Task to carry out: Check each statement against the condominium text below and answer yes or no, quoting the exact words that decide it. 1. Owners of easements have to sign the condominium plan. 2. A condominium plan can be revoked by an acknowledged recorded instrument if all the persons whose signatures would be required execute it. 3. The description of a unit may refer only to physical boundaries that already exist.

Text below:

Owners of mineral rights, easements, rights-of-way, and other nonpossessory interests do not need to sign the condominium plan. Further, in the event a conversion to condominiums of a community apartment project or stock cooperative has been approved by the required number of owners, trustees, beneficiaries, and mortgagees pursuant to Section 66452.10 of the Government Code, the certificate need only be signed by those owners, trustees, beneficiaries, and mortgagees approving the conversion.
A condominium plan may be amended or revoked by a subsequently acknowledged recorded instrument executed by all the persons whose signatures would be required pursuant to this subdivision.
(f) A “condominium project” means a development consisting of condominiums. A condominium consists of an undivided interest in common in a portion of real property coupled with a separate interest in space called a unit, the boundaries of which are described on a recorded final map, parcel map, or condominium plan in sufficient detail to locate all boundaries thereof. The area within these boundaries may be filled with air, earth, or water, or any combination thereof, and need not be physically attached to land except by easements for access and, if necessary, support. The description of the unit may refer to (1) boundaries described in the recorded final map, parcel map, or condominium plan, (2) physical boundaries, either in existence, or to be constructed, such as walls, floors, and ceilings of a structure or any portion thereof, (3) an entire structure containing one or more units, or (4) any combination thereof. The portion or portions of the real property held in undivided interest may be all of the real property, except for the separate interests, or may include a particular three-dimensional portion thereof, the boundaries of which are described on a recorded final map, parcel map, or condominium plan. The area within these boundaries may be filled with air, earth, or water, or any combination thereof, and need not be physically attached to land except by easements for access and, if necessary, support. An individual condominium within a condominium project may include, in addition, a separate interest in other portions of the real property.

End of Text.
Supplied data below:

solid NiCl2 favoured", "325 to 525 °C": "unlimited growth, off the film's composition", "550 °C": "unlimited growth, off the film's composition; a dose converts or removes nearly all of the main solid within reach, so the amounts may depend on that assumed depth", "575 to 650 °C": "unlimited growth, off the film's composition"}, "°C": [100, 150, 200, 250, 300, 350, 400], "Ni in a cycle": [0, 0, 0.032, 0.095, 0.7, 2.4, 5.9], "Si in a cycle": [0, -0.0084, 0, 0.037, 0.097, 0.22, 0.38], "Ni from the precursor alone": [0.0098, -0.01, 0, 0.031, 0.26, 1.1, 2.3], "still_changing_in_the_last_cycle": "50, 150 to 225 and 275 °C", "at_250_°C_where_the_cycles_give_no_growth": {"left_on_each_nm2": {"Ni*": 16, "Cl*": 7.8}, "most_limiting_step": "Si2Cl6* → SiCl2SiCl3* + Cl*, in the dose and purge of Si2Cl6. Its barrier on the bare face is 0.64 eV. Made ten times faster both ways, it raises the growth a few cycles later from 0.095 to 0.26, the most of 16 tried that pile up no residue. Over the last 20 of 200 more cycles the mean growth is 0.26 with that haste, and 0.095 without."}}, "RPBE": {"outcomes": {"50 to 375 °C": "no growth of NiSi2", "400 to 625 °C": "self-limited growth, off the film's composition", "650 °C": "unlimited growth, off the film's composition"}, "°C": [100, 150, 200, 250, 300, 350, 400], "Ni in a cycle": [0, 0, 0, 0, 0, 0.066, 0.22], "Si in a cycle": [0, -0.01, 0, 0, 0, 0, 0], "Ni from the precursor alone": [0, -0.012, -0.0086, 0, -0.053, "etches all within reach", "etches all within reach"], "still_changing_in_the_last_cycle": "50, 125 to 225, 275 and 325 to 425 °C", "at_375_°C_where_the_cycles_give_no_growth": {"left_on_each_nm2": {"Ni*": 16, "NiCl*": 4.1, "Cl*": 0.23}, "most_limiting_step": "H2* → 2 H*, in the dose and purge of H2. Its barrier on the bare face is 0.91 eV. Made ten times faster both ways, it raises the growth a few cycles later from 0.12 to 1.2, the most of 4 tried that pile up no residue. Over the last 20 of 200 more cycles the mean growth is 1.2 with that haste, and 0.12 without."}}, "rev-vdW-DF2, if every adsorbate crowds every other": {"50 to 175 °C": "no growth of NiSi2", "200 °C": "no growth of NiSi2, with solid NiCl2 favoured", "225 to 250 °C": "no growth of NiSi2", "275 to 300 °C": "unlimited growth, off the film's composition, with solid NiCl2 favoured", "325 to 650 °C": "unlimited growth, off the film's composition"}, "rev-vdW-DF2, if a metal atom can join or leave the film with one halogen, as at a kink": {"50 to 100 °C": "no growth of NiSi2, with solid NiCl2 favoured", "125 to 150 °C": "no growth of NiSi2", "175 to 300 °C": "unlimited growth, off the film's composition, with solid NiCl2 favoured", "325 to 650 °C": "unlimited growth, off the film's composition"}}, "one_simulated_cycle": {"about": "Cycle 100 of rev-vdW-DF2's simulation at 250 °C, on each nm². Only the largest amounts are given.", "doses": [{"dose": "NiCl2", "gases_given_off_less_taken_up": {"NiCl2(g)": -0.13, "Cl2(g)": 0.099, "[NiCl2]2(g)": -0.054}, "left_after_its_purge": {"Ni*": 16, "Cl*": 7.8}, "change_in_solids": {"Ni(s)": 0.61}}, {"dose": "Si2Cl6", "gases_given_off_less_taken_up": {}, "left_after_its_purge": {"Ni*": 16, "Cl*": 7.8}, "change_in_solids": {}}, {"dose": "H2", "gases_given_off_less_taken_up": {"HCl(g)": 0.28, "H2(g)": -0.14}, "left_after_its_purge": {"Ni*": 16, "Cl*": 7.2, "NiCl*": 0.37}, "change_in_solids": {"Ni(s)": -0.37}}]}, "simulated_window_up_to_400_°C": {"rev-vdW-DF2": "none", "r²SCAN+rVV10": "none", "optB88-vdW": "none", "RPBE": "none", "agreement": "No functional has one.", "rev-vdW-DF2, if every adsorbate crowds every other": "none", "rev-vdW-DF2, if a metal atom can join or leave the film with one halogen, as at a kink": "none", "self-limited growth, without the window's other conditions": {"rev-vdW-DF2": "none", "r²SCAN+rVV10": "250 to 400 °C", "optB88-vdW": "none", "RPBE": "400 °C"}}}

End of Supplied data.

Expected answer:
1. No: "Owners of mineral rights, easements, rights-of-way, and other nonpossessory interests do not need to sign the condominium plan."
2. Yes: "may be amended or revoked by a subsequently acknowledged recorded instrument executed by all the persons whose signatures would be required pursuant to this subdivision"
3. No: "physical boundaries, either in existence, or to be constructed"